Scan the lines below for the string "worst" and copy every one that has it.

··· TASK INPUT ···

According to DFT (r2SCAN), Ta2HfC2Si in I4mm (on the lattice of Ta2NbC2Si) has a lowest ω_opt(Γ) (< 0 if imaginary) of 85.88 cm^-1. At the r2SCAN+D3(BJ)-ATM level, MgHfGeO5 in No. 36 shows a ΔH_f of -2.79 eV/atom. According to r2SCAN+D3(BJ), indium(II) selenide in No. 12 (+1.5% (100) biaxial strain, out-of-plane dimension fixed) (remark: doubtful: it relaxed to a cell whose proportions differ from the given one's by over 8%; without LO-TO splitting) has a maximum zone-center phonon frequency (no LO-TO splitting) of 218 cm^-1. Experiment gives unstrained InSe (γ (3R), R3m) a highest zone-centre phonon of 225 cm⁻¹ (single crystal, A1 nonpolar mode, Raman scattering). At the SevenNet-l3i5 (machine-learned potential) level, YCuAl2 in No. 63 (remark: doubtful: it relaxed to a cell whose proportions differ from the given one's by over 8%) shows a V/N of 18.4 Å³/atom. According to rVV10, ordered Mo0.75W0.25S3 in No. 75 has an effective mass of electrons of 0.40 m_0. At the DFT-PBEsol level, LaNiSn in P4/nmm shows a calculated energy gap of 0.00 eV. Experimentally, LaNiSn (Pnma) has a band gap of 0 eV (a metal, no gap). According to rMS-RPBEl, MgBeSi2As4 in I-4 has a V/N of 21.7 Å³/atom. At the DFT (r2SCAN) level, K2NaInI4 in P2/m shows a ΔH_f of -1.45 eV/atom. According to DFT-PBEsol, Na2AgTlBr2Cl4 in P1 has an effective mass of electrons of 0.51 m_0. According to hybrid DFT (HSE06), Mg2Sc3AlO8 in No. 166 has a calculated energy gap of 6.11 eV. At the hybrid DFT (HSE06) level, CsKSe in No. 216 shows a V/N of 44.8 Å³/atom. According to PBEsol+SOC, A15 Fe in Pm-3n (+2.4% biaxial strain in the (001) plane) (remark: doubtful: the result may owe much to the strain of another method's geometry) has a maximum site-projected spin moment of 2.493 Bohr magnetons. In the lab, unstrained Fe (γ, Fm-3m) shows an ordered moment of 0.7 μB (for Fe, neutron diffraction). According to r2SCAN+D3(BJ), 1T-tantalum(IV) selenide (uniaxially strained by -0.8% along [11-20]) has a V/N of 21.9 Å³/atom. In experiments on unstrained TaSe2 (P63/mmc), the volume is 21.75 Å³/atom (diffraction). According to DFT (r2SCAN), LiIrBi2O6 in No. 146 has a V/N of 12.6 Å³/atom. According to hybrid DFT (HSE06), tantalum disilicide in No. 63 (remark: without LO-TO splitting) has a maximum zone-center phonon frequency (no LO-TO splitting) of 446 cm^-1. According to DD-RSH-CAM, Na2Pd3O4 in No. 71 (uniaxially strained by +1% along [001]) has a calculated min. direct gap of 2.893 eV. At the r2SCAN+rVV10 level, W2S3Te in P3m1 (+1% uniaxial strain along [11-20]) shows a calculated energy gap of 0.40 eV. According to LC-ωPBE, Sr2InO3Cl in No. 129 has a calculated energy gap of 8.93 eV. At the DFT-PBEsol level, Fe9Zn2Cd in No. 65 (remark: doubtful) shows a V/N of 11.5 Å³/atom. According to r2SCAN+rVV10, W3HfSe4Te4 in No. 25 (remark: without LO-TO splitting) has a maximum zone-center phonon frequency (no LO-TO splitting) of 263 cm^-1. At the hybrid DFT (HSE06) level, LaRuCuB2 in I-4m2 (remark: without LO-TO splitting) shows a maximum zone-center phonon frequency (no LO-TO splitting) of 550 cm^-1. According to DFT (r2SCAN), Cr4Ru in No. 87 (+1% (001) biaxial strain) has a V/N of 12.0 Å³/atom. At the rVV10 level, ordered ZnSe0.5S0.25Te0.25 in No. 6 shows a V/N of 23.7 Å³/atom. At the DFT (r2SCAN) level, Rh3PtGa2 in No. 10 (+2% (001) biaxial strain) (remark: without LO-TO splitting) shows a maximum zone-center phonon frequency (no LO-TO splitting) of 243 cm^-1.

Simulation summary

DFT (r2SCAN) gives Sb(Te) (next to 3 Hg and 1 Zn) in trigonal Cd2HgTe4Zn (P3m1, trigonal) (1 in 16) a substitution energy of 1.07 eV.
PET-OMAD-S (machine-learned potential) gives Zn(Ga) (site 2 of 4) in monoclinic Ga6NP5 (Cm, monoclinic) (1 in 18) a substitution energy of 0.30 eV.
DFT (r2SCAN) gives Ga substituting for Al (next to 6 Al and 6 V) in TiV3Al2C2 (P3m1) (1 in 8) a substitution energy of 0.02 eV.
DFT (LDA) predicts that Se(N) (next to 4 Hf and 2 Zr) in triclinic C2Hf3N2Zr3 (P1, triclinic) (1 in 6) (remark: doubtful) has a substitution energy of 3.59 eV.
r²SCAN+rVV10 predicts that P substituting for Te (site 1 of 2) in a sheet of GeSb2Se2Te2 (1 in 8) has a substitution energy of 0.75 eV.
DFT-PBE predicts that Al(Ga) in spinel cadmium gallate (1 in 8) has a substitution energy of -2.78 eV.
DFT-PBEsol gives O substituting for C in Si2CGe (Pmm2) (1 in 8) a substitution energy of -3.48 eV.
MACE-MPA-0+D3(BJ) (machine-learned potential) predicts that P substituting for Se in CdIn2Se4 (P-42m) (1 in 16) has a substitution energy of 1.74 eV.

Simulation summary

Crystal  Symmetry  Theory  Remark  top zone-centre optical mode [cm⁻¹]
Zr5NbC2N4  #187  PBEsol  without LO-TO splitting  687
CoAlSi  #11  PBEsol  without LO-TO splitting  458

Simulation summary

Calculations on rhombohedral Nb2Os3Co (space group R-3m) with MS-PBEl yield a density of states within about 0.2 eV of the Fermi level of 0.964 states/eV per atom. Calculations on rhombohedral Zr4MoN5 (space group R-3m) with HSE06 yield a density of states within about 0.2 eV of the Fermi level of 0.293 states/eV per atom. Calculations on trigonal Fe3CoPdNi (space group P3m1) with PBEsol yield a density of states within about 0.2 eV of the Fermi level of 0.781 states/eV per atom, a spin polarisation near the Fermi level of -57.55 %, a largest spin moment on one atom of 2.667 μB, a magnetocrystalline anisotropy (positive for an easy axis) of 0.007 meV/atom, a magnetocrystalline anisotropy per volume (positive for an easy axis) of 0.101 MJ/m³ and an orbital moment of the most magnetic element of 0.054 μB. With LDA, we obtain for cubic ZrRuMnAl (space group F-43m) (-0.8% uniaxial strain along [001]) a density of states within about 0.2 eV of the Fermi level of 1.086 states/eV per atom, a mean Fermi velocity of 1.888 10⁵ m/s, a spin polarisation near the Fermi level of -82.38 %, a largest spin moment on one atom of 1.694 μB, an energy relative to the unstrained cell of 0.594 meV/atom and a uniaxial stress, positive in tension of -1.599 GPa.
HfWO$_{4}$ (hafnium tungsten oxide) (space group Cmmm) / r2SCAN meta-GGA / V/N 11.9 Å³ per atom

CuAuTe2 (I-42d, tetragonal); r²SCAN+rVV10; mean net atomic charge of Cu from Bader analysis 0.18 e; mean net atomic charge of Au from Bader analysis -0.26 e; mean net atomic charge of Te from Bader analysis 0.04 e
Li2Mo3S4 (P1); DFT (r2SCAN); NN Li–S separation 2.38 Å; NN Mo–S separation 2.47 Å
PbSO4 (Pnma); DFT (r2SCAN); E_hull 33 meV per atom; E_coh per atom 4.41 eV per atom; ρ 5.75 g cm⁻³; E_form (SOC) -1.491 eV per atom [observed: cohesive energy = 2390.4 kJ/mol (298.15 K, atomisation enthalpy at 298 K), density = 6.323 g/cm³ (anglesite), formation enthalpy = -919.94 kJ/mol (anglesite, 298 K)]
Co2As (Fm-3m); DFT (r2SCAN); CIELAB lightness L* 77; a* (CIELAB colour) -1; CIELAB b* (+ yellow, − blue) 6; metric chroma C*_ab 6
Cs2LiNpBr6 (Fm-3m, cubic); r²SCAN+rVV10; μ_Np 3.73 Bohr magnetons
PdCu4Ga4 (I4/mmm); DFT (r2SCAN); CIELAB lightness L* 86; a* (CIELAB colour) 2; CIELAB b* (+ yellow, − blue) 5; metric chroma C*_ab 5
SrTiNi2 (P4/mmm); DFT (r2SCAN); density of electronic states at ε_F 0.68 per eV per atom
Sc5Sn2Sb (I4/mcm, tetragonal); DFT (r2SCAN); ρλ figure of merit along the worst transport axis 36.2 ×10⁻¹⁶ Ω m²; current spin polarization 11 %
TiTa5C3 (C2/m, monoclinic); DFT (r2SCAN); ρλ figure of merit along the worst transport axis 20.2 ×10⁻¹⁶ Ω m²
RbEuP4O12 (P21/c, monoclinic); DFT (r2SCAN); Rb 4p electron count per atom (filled states) 6.0; VBM-referenced center of mass of the occupied Rb 4p partial DOS -8.22 eV; Eu 5d electron count per atom (filled states) 1.1; VBM-referenced center of mass of the occupied Eu 5d partial DOS -3.55 eV; Eu 4f electron count per atom (filled states) 6.1; VBM-referenced center of mass of the occupied Eu 4f partial DOS -0.73 eV
Sc4PtSnO (Cmcm); DFT (r2SCAN); ρλ figure of merit along the worst transport axis 71.2 ×10⁻¹⁶ Ω m²
Pd3InBi2 (Cmcm); DFT (r2SCAN); interband part of Im ε(ω) at a photon energy of 0.5 eV 138; interband part of Im ε(ω) at a photon energy of 0.75 eV 73; interband part of Im ε(ω) at a photon energy of 1 eV 43; interband part of Im ε(ω) at a photon energy of 1.25 eV 32; interband part of Im ε(ω) at a photon energy of 1.5 eV 24; interband part of Im ε(ω) at a photon energy of 2 eV 13
YMnB4 (Pbam, orthorhombic); DFT (r2SCAN); E_f -0.66 eV per atom
CuMn2O4 (I41/amd); r²SCAN+U; absolute value of the nuclear quadrupole coupling constant of manganese 12.4 MHz; max. NQR freq. (Mn) 3.31 MHz; O-site V_zz 1.55 ×10²¹ V/m²; O quadrupolar asymmetry parameter η_Q 0.83; absolute value of the nuclear quadrupole coupling constant of oxygen 0.962 MHz; max. NQR freq. (O) 0.262 MHz
La6Y5Sc (Immm, orthorhombic); DFT (r2SCAN); mean net atomic charge of La from Bader analysis 0.07 e; mean net atomic charge of Y from Bader analysis -0.01 e; mean net atomic charge of Sc from Bader analysis -0.37 e
Y2Au6Ga (P-3m1, trigonal); DFT (r2SCAN); mean Y Bader volume 15.1 Å^3; mean Au Bader volume 23.1 Å^3; mean Ga Bader volume 12.7 Å^3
compound  space group  functional  contrast of the reflectance between polarisations at 1064 nm [points]
Mg<sub>4</sub>Zr<sub>7</sub>N<sub>11</sub>  #12  r2SCAN+rVV10  65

Simulation summary

## Co3Fe4 (R3), P = 10 GPa
r2SCAN meta-GGA results
net magnetic moment μ: 2.2 μ_B/atom

## Mg3Zn3SSe5 (P3m1)
DFT (PBE) results
remark: doubtful: it includes the strain energy of another functional's geometry
ΔHf: -1.0 eV atom⁻¹

## ordered Si0.5Sn0.5 (Cm), (001)-plane biaxial strain: +3%, cell clamped out of plane
revTPSS results
average in-plane stress (tensile positive): 3.753 GPa

## MoO9W2 (Cmmm)
DFT (PBE) results
remark: doubtful: the gap is so narrow that the bands may be inverted
harmonic average of the effective mass of holes over crystal directions: 1.909 m0

## Fe2B (I4/mcm)
DFT-LDA results
a: 4.944 angstrom
density ρ: 8.235 g/cm^3
average nearest-neighbor distance ⟨dNN⟩: 2.081 angstrom
observed: a = 5.1, c = 4.24 Å (CuAl2 type (C16)), density 7.3 g/cm³ (tetragonal)

## K3O8Ta (I-42m), biaxially strained by +0.75% in the (001) plane
r2SCAN meta-GGA results
lowest zone-center optical phonon frequency (negative if imaginary): 42.91 1/cm
ε∞ (isotropic average): 2.592
direction-averaged n(0): 1.610
optical anisotropy Δn (ne − no): 0.019

## Ir3O8Ru (R-3), biaxially strained by +3% in the (11-20) plane
DFT (PBE) results
remark: doubtful
near-Fermi-level density of states (DOS, window half-width ≈ 0.4 eV): 0.629 states/eV per atom

## ordered Ga0.75Al0.25P (P-4m2)
GW (G0W0@PBE) results
calculated minimum direct energy gap: 2.163 eV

···

OUTPUT FOR THIS TASK.
Sc5Sn2Sb (I4/mcm, tetragonal); DFT (r2SCAN); ρλ figure of merit along the worst transport axis 36.2 ×10⁻¹⁶ Ω m²; current spin polarization 11 %
TiTa5C3 (C2/m, monoclinic); DFT (r2SCAN); ρλ figure of merit along the worst transport axis 20.2 ×10⁻¹⁶ Ω m²
Sc4PtSnO (Cmcm); DFT (r2SCAN); ρλ figure of merit along the worst transport axis 71.2 ×10⁻¹⁶ Ω m²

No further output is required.